▶ _EXERCISE AIM_:
Each line of the entries below that holds "mass" is needed, copied in full.

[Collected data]
_ _ _ _

Formula & Space group & Case & measured & Method & Remark & Result \\
\hline
Ti8SiC3 & R-3m & - & - & rMS-RPBEl & - & mean atomic volume 15.0 A^3/atom \\
Ba$_2$NdRuO$_6$ & Fm-3m & - & - & SevenNet-l3i5 (machine-learned potential) & - & mean atomic volume 15.9 A^3/atom \\
P2S7 & P-1 & - & - & rev-vdW-DF2 & - & mean atomic volume 23.2 A^3/atom \\
Ga$_2$Al$_4$AsP$_5$ & P3m1 & - & - & GAM & - & mean atomic volume 21.1 A^3/atom \\
MgHg2Cd2Te5 & R3m & - & - & HSE & - & calculated E$_g$ 0.86 eV \\
YRu$_3$B$_2$ & P6/mmm & - & - & PET-OMat-S (machine-learned potential) & - & ΔE$_f$ -0.45 eV/atom \\
UAsTe & P4/nmm & - & UAsTe (I4/mmm): saturation moment per atom = 0.43 μB (magnetization) & DFT-LDA & - & magnetic moment 0.72 μ_B/atom \\
C$_2$H$_2$BClF$_3$N & P-1 & P = 0.5 GPa & - & r²SCAN+D3(BJ) & - & lattice parameter along the a axis 7.312 Å; unit-cell edge length b 7.338 Å; length of lattice vector c 9.008 Å; density 2.031 g/cm3; avg. NN distance r$_{NN}$ 1.283 Å; minimum distance from N to its nearest neighbors 1.142 Å \\
WNi$_3$ & P6$_3$/mmc & +3.6% biaxial strain parallel to (11-20) & - & r²SCAN & - & reflectivity R(λ = 589 nm) 66.23 %; real refractive index (589 nm) 4.605; k at 589 nm 4.809; real refractive index (193 nm) 1.072; k at 193 nm 2.203 \\
Ba$_2$AlBiO$_6$ & Fm-3m & - & - & B3PW91 & - & calculated E$_g$ 1.66 eV \\
ZrVMo2N4 & P2/m & P2/m order with 44% unlike pairs & - & HSE & - & calculated E$_g$ 0.00 eV \\
TaS2 & Pa-3 & - & TaS2 (phase not stated): formation enthalpy = -354 kJ/mol, or -1.223 eV/atom (298.15 K) & rVV10 & - & ΔE$_f$ -0.78 eV/atom \\
WNiGa & Cmmm & on the lattice of WNiAl & - & GGA-PBEsol & - & average DOS within approximately ±0.2 eV of the Fermi level 0.588 states/eV per atom \\
C$_6$N$_6$O$_3$ & P2$_1$ & - & - & r²SCAN+D3(BJ) & - & minimum distance from N to its nearest neighbors 1.152 Å; longest N–X distance (X = first-shell neighbor) 1.383 Å \\
Al$_4$NSb$_3$ & Cm & - & - & TPSS & - & average DOS within approximately ±0.2 eV of the Fermi level 0.124 states/eV per atom \\
SbRhF$_6$ & R-3 & - & - & DFT-LDA & doubtful & effective mass of electrons 0.65 m₀ \\
Sc$_2$Ni$_3$Cu$_3$ & R32 & - & - & AM05 & - & average DOS within approximately ±0.2 eV of the Fermi level 0.590 states/eV per atom \\
rock-salt SnTe & - & - & formation enthalpy = -60.67 kJ/mol (298 K, mass spectrometry of the vapour) & MS-B86bl & - & ΔE$_f$ -0.27 eV/atom \\
Cd1 Nd1 Rh2 & Pmma & - & - & MACE-MPA-0 (machine-learned potential) & - & arithmetic mean of the Voigt and Reuss shear moduli 29.07 GPa; E$_{VRH}$ 76.25 GPa; Poisson's ratio (Voigt–Reuss–Hill average) 0.311; longitudinal wave speed c$_L$ in a polycrystal 3.433 km s⁻¹; S-wave velocity of the polycrystalline material 1.797 km s⁻¹; Debye temperature from elastic constants 215.8 K \\
Ti5Pd & P4/mmm & -0.8% uniaxial strain along [001] & - & GGA-PBEsol & - & calculated E$_g$ 0.00 eV \\
Sn$_2$Zn$_2$SeTe$_3$ & I4/mmm & - & - & r²SCAN & - & ΔE$_f$ -0.24 eV/atom \\
SrCl$_2$ & R-3m & - & SrCl2 (fluorite, Fm-3m): Poisson's ratio = 0.313 (single crystal, 300 K, isotropic Hill average from single-crystal elastic constants, ultrasonic pulse) & rev-vdW-DF2 & - & elastic constant C$_{33}$ 16.90 GPa; elastic constant C$_{44}$ 7.58 GPa; Poisson's ratio (Voigt–Reuss–Hill average) 0.317 \\
Mo$_2$As$_3$ & C2/m & +1.6% biaxial strain parallel to (001) & - & DFT-LDA & - & average DOS within approximately ±0.2 eV of the Fermi level 0.440 states/eV per atom \\
spinel Si$_3$N$_4$ & - & +3% biaxial strain parallel to (111) & unstrained Si3N4 (Fd-3m): band gap = 4.85 eV (powder, soft X-ray emission and absorption) & GGA-PBEsol & - & calculated E$_g$ 2.52 eV \\
Ta$_4$ZrFe$_5$ & P4/mmm & P = 6 GPa & - & PET-OMat-S (machine-learned potential) & - & elastic constant C$_{44}$ 59.93 GPa; Poisson's ratio (Voigt–Reuss–Hill average) 0.364; longitudinal wave speed c$_L$ in a polycrystal 4.874 km s⁻¹; S-wave velocity of the polycrystalline material 2.257 km s⁻¹; Debye temperature from elastic constants 312.1 K \\
MnSb4Se7 & C2/m & spins up-up-down & - & sX-LDA & - & magnetic moment 0.14 μ_B/atom \\
SrPb$_2$SnTe$_3$S & Pm & -1% uniaxial strain parallel to [100] & - & PET-OMAD-S (machine-learned potential) & - & mean atomic volume 32.0 A^3/atom \\
Zr$_2$HfS$_2$Se$_4$ & P3m1 & - & - & rev-vdW-DF2 & - & ΔE$_f$ -1.48 eV/atom \\
TiO$_2$ & Fd-3m & - & TiO2 (phase not stated): refractive index = 2.7 (in the visible); TiO2 (rutile, P42/mnm): electronic permittivity = 7.37 (weighted mean over directions), size of the birefringence = 0.287 (mean value) & GGA-PBEsol & - & lowest ω$_{opt}$(Γ) (< 0 if imaginary) 17.38 1/cm; mean electronic dielectric constant ε$_∞$ 3.226; long-wavelength refractive index n$_∞$ averaged over polarisation directions 1.796; birefringence (n$_e$ − n$_o$) 0.000 \\
Cd$_7$STe$_6$ & I-4m2 & lattice fixed to that of Hg$_7$STe$_6$ & - & mBEEF & - & calculated E$_g$ 1.08 eV \\
C9H6AuClN3PS3 & P-1 & at 2 GPa & - & DFT-LDA & - & hole effective mass (harmonic mean over directions) 1.803 m₀ \\
CuNiO$_2$ & Pmmm & +0.5% uniaxial strain parallel to [010] & - & PET-OMat-S (machine-learned potential) & - & mean atomic volume 10.8 A^3/atom \\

_ _ _ _

▶ _RESPONSE AREA_:
SbRhF$_6$ & R-3 & - & - & DFT-LDA & doubtful & effective mass of electrons 0.65 m₀ \\
rock-salt SnTe & - & - & formation enthalpy = -60.67 kJ/mol (298 K, mass spectrometry of the vapour) & MS-B86bl & - & ΔE$_f$ -0.27 eV/atom \\
C9H6AuClN3PS3 & P-1 & at 2 GPa & - & DFT-LDA & - & hole effective mass (harmonic mean over directions) 1.803 m₀ \\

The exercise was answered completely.